▸ Exercise prompt: Look through the entries for the string "lowest", and copy each line that holds it.

***** Listed entries

Simulation summary

compound	symmetry	system	functional	remark	result	observed
scheelite-type barium molybdate	-	Gd atom occupying a Mo lattice site, site fraction 1/4	r2SCAN meta-GGA	-	energy of substitution 5.03 eV	-
MnPt$_{2}$Cu$_{6}$	C2/m	(100) surface plane, 15.8 Å thick film	GGA-PBEsol	not the ground state	electron work function 4.42 eV	-
Cs$_{2}$SrSn$_{2}$Se$_{4}$	C2/m	(010) surface plane, 4.2 Å thick film	GGA-PBEsol	doubtful: the cells may differ in a second way, such as a distortion that only some of them made, so their differences needn't come from the stated change	EA 3.05 eV	-
Nb5WCN5	Cm	neutral N vacancy (site 2 of 5), 36-atom cell, from the pure elements	PET-MAD-S 1.6 (machine-learned potential)	-	formation energy 1.94 eV	-
Fe (iron)	Fm$\bar{3}$m	(001) surface plane, 10.2 Å thick film	MEAM (force field)	-	γ$_{surf}$ 2.35 J/m^2	Fe (phase not stated): mean surface energy 2 J/m² (solid, at elevated temperature)
ordered WS$_{1.75}$Te$_{0.25}$	Pm	I atom occupying a S lattice site (site 6 of 7), site fraction 1/28	optB88-vdW	doubtful: it includes the strain energy of another functional's geometry	energy of substitution 2.72 eV	-
Cu$_{3}$Ge (copper germanide)	Pm$\bar{3}$m	(311) surface plane, 11.0 Å thick film	DFT-LDA	-	density of states N(E) averaged over approximately E$_{F}$ ± 0.2 eV 0.338 states/eV per atom	-
RhCu$_{5}$Al$_{6}$	Cmmm	-	HISS	-	calculated band gap E$_{g}$ 0.00 eV	-
ordered Mg$_{0.375}$Zn$_{0.625}$O	R3m	Ca atom occupying a Mg lattice site (site 3 of 3), site fraction 1/9	HSE06 hybrid DFT	-	calculated largest gap near E$_{F}$ 2.830 eV; calculated gap between the highest occupied and lowest unoccupied levels 2.830 eV	-
ZnGa$_{2}$O$_{4}$ (zinc gallate)	I4$_{1}$/amd	Pd atom occupying a Ga lattice site, site fraction 1/8	WC	doubtful: it includes the strain energy of another functional's geometry	energy of substitution 4.46 eV	-
CrRh	P4/mmm	-	HSE06 hybrid DFT	-	calculated band gap E$_{g}$ 0.00 eV	-
Sc$_{4}$Pd$_{5}$Ag	P4/mmm	-	PET-OMat-S (machine-learned potential)	-	elastic constant C$_{44}$ 47.48 GPa; Hill-averaged Poisson ratio 0.366; longitudinal sound speed in the polycrystalline material 4.485 km/s; polycrystalline transverse sound velocity 2.061 km/s; Debye characteristic temperature from elastic data 264.7 K	-
ordered Cs$_{0.5}$Rb$_{0.5}$CuF$_{3}$	I422	-	TASK	-	calculated band gap E$_{g}$ 0.00 eV	-
Sc$_{2}$TiB$_{6}$	P6/mmm	(10$\bar{1}$0) surface plane, 4.6 Å thick film	TM	doubtful: it includes the strain energy of another functional's geometry	γ$_{surf}$ 3.30 J/m^2	-
ZrTiAs2	P-3m1	(11-20) surface, 3.7 Å film	SevenNet-l3i5 (machine-learned potential)	-	γ$_{surf}$ 1.01 J/m^2	-
Ti5NiSb3	P63/mcm	Mg substituting for Ti (8-fold site), 1 in 20	r2SCAN+SOC	-	density of states N(E) averaged over approximately E$_{F}$ ± 0.4 eV 0.697 states/eV per atom	-
TiWSi$_{4}$	C2/m	-	GGA-PBEsol	-	average volume per atom 14.0 Å^3/atom	-
InAlTeS2	Cm	-	MACE-MPA-0+D3(BJ) (machine-learned potential)	-	heat of formation -0.66 eV atom⁻¹	-
LiZnPO4	I-4	Ge substituting for P, 1 in 5	r2SCAN meta-GGA	-	energy of substitution 5.78 eV	-
SrIn$_{5}$	F$\bar{4}$3m	-	GGA-PBEsol	-	density of states N(E) averaged over approximately E$_{F}$ ± 0.4 eV 0.556 states/eV per atom	-
Ga$_{3}$Al$_{5}$N$_{7}$As	Cm	neutral vacancy on the N sublattice (site 6 of 7), 32-atom host supercell	HISS	-	density of states N(E) averaged over approximately E$_{F}$ ± 0.4 eV 0.062 states/eV per atom	-
Nb$_{3}$Ti$_{5}$C$_{8}$	R3m	Sc atom occupying a Ti lattice site (site 4 of 5), 6.67% Sc substitution	HSE12s	-	density of states N(E) averaged over approximately E$_{F}$ ± 0.4 eV 0.193 states/eV per atom	-
Ni$_{2}$Cu	I4$_{1}$/amd	(001) surface plane, 15.7 Å thick film	r2SCAN meta-GGA	-	average nearest-neighbor distance 2.443 angstrom; slab thickness d between the centres of the outermost atoms 14.03 angstrom; minimum atomic pair distance r$_{min}$ 2.394 angstrom	-
CaZrTi2O7	C2	-	HSEsol	-	calculated largest gap near E$_{F}$ 5.473 eV; calculated gap between the highest occupied and lowest unoccupied levels 5.473 eV	-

DFT results

We ran r2SCAN+rVV10 on the (110) surface of La2Ni2Au (Cmmm) (11.3 Å film) and found that its work function Φ is 2.71 eV. We ran HSE06 on the neutral point defect V_Sr (site 2 of 2) in SnCaSr2Te4 (P2/m, No. 10) (32-atom supercell, referenced to the pure elements) (remark: doubtful: it includes the strain energy of another functional's geometry) and found that its ΔEf is 5.87 eV. When Mo3V(010) (Immm, No. 71) (6.5 Å thick film) is calculated with r2SCAN+SOC, the surface energy is 3.17 J/m2. We ran HSE06 on SnWV (I4/mmm, No. 139) and found that its density of states within about 0.2 eV of the Fermi energy is 0.586 states/eV per atom. When Ti5MoZn4 (P4/mmm) is calculated with SevenNet-l3i5 (machine-learned potential), the min. optical phonon freq. at Γ (imag. as negative) is 58.42 cm-1. We ran LDA on Zr substituting for Sc (site 2 of 2) in LaYSc6 (P-6m2) (8.33% Zr) and found that its density of states within about 0.4 eV of the Fermi energy is 1.708 states/eV per atom. We ran r²SCAN on the point defect As_Si in dipalladium silicide (Pd2Si) (Fm-3m, No. 225) (substitution level 1/8) and found that its energy of substitution is 0.96 eV. We ran PBEsol+SOC on the point defect Co_Cr in CrNaSe2 (P-3m1, No. 164) (substitution level 1/9) and found that its total spin magnetic moment of the cell is 24 μ_B, its highest spin magnetic moment among all atomic sites is 2.987 μ_B and its maximum absolute site-resolved orbital moment m_orb is 0.022 μ_B. When SnZnCa(001) (Pnma, No. 62) (15.9 Å thick film) is calculated with r²SCAN, the density of states within about 0.2 eV of the Fermi energy is 0.229 states/eV per atom. When Ru substituting for Ta in Na3TaS4 (I-42m) (1 in 5) is calculated with BEEF-vdW (remark: doubtful: it includes the strain energy of another functional's geometry), the energy of substitution is 4.32 eV. When a sheet of AsP (P21/m) (4 layers) is calculated with r2SCAN+D4, the computed bandgap energy is 0.59 eV. In the lab, bulk AsP (alloy, Cmce) shows a band gap of 0.23 eV (FTIR absorption). We ran HSE06 on B substituting for C in Ni6Zn2C (P4/mmm) (1 in 4) and found that its density of states within about 0.4 eV of the Fermi energy is 0.292 states/eV per atom. We ran r2SCAN+SOC on AuPt2Sr6 (P-31m, No. 162) and found that its density of states within about 0.2 eV of the Fermi energy is 0.488 states/eV per atom. We ran WC on PdRuZr2(110) (P4/mmm, No. 123) (9.1 Å thick film) (remark: doubtful: it includes the strain energy of another functional's geometry) and found that its surface energy is 1.72 J/m2. We ran GGA-PBEsol on TiAl2SrO6 (C2/c, No. 15) and found that its conduction-band effective mass is 4.36 m_e. We ran GGA-PBEsol on Mo3Ta4 (P6/mmm, No. 191) and found that its V/N is 17.1 Å3/atom. When Se2S (P1, No. 1) is calculated with HSE06+D3(BJ), the computed largest Eg near the Fermi energy is 2.092 eV and the computed occupied-unoccupied gap is 2.092 eV. We ran GGA-PBEsol on Ti-site vanadium (next to 4 Pt, 4 Ti and 4 Zn) in ZnPt2Ti3 (Pmma, No. 51) (substitution level 1/12) and found that its energy of substitution is 0.62 eV. When the (110) surface of BaMg3 (Fm-3m) (5.5 Å film) is calculated with HSE06, the computed bandgap energy is 0.00 eV. When the neutral point defect V_Pd (next to 4 Ag and 8 Pd) in AgNiPd6 (P4/mmm, No. 123) (simulation box of 32 atoms) is calculated with GGA-PBEsol, the average outward relaxation of the first-neighbor shell around the defect is -0.036 Å and the max. displacement of host atoms is 0.108 Å. When SnCdPbTe3(010) (Imm2, No. 44) (9.4 Å thick film) is calculated with GGA-PBEsol (remark: doubtful: the gap is so narrow that the bands may be crossed or inverted), the computed bandgap energy is 0.08 eV. When ZrBaAs2O8 (C2/m, No. 12) is calculated with HSE06, the computed largest Eg near the Fermi energy is 5.810 eV and the computed occupied-unoccupied gap is 5.810 eV. We ran r2SCAN+D3(BJ) on InSb3SeTe5 (R3m, No. 160) and found that its lattice parameter along the a axis is 4.224 Å and its c is 60.52 Å. When CdPbBr2I2 (C2/m, No. 12) is calculated with PET-MAD-S 1.6+D3(BJ) (machine-learned potential), the formation energy per atom is -1.09 eV per atom. When the (100) surface of SrMgGe (Pnma) (7.8 Å film) is calculated with HSE06, the ionization potential (IP) is 3.49 eV. We ran r2SCAN+rVV10 on the neutral point defect Se_i in MoTiW2Se8 (Pmm2, No. 25) (24-atom supercell, referenced to the pure elements) (remark: doubtful: the cells may differ in a second way, such as a distortion that only some of them made, so their differences needn't come from the stated change) and found that its ΔEf is 2.77 eV. We ran LDA on Al4RhRu3(100) (I4/mmm, No. 139) (6.3 Å thick film) (remark: doubtful: it includes the strain energy of another functional's geometry) and found that its surface energy is 2.80 J/m2. When Al3ScN4 (P-43m, No. 215) is calculated with RPA@r2SCAN, the formation energy per atom is -1.52 eV per atom. We ran PBEsol+U on the point defect Au_Cu in CuAgF6 (R-3, No. 148) (substitution level 1/4) and found that its total spin magnetic moment of the cell is 1.997 μ_B and its highest spin magnetic moment among all atomic sites is 0.922 μ_B. We ran HISS on ZnAg4Sc5(110) (P4/mmm, No. 123) (9.5 Å thick film) and found that its work function Φ is 3.78 eV. We ran GGA-PBEsol on Si substituting for As (site 1 of 3) in Pb2As3O6Br (P21/m) (1 in 12) and found that its total spin magnetic moment of the cell is 1 μ_B. When AuSb (P2_1/m, No. 11) is calculated with HSE06, the computed bandgap energy is 0.00 eV.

**********

▸ Response:
ordered Mg$_{0.375}$Zn$_{0.625}$O	R3m	Ca atom occupying a Mg lattice site (site 3 of 3), site fraction 1/9	HSE06 hybrid DFT	-	calculated largest gap near E$_{F}$ 2.830 eV; calculated gap between the highest occupied and lowest unoccupied levels 2.830 eV	-
CaZrTi2O7	C2	-	HSEsol	-	calculated largest gap near E$_{F}$ 5.473 eV; calculated gap between the highest occupied and lowest unoccupied levels 5.473 eV	-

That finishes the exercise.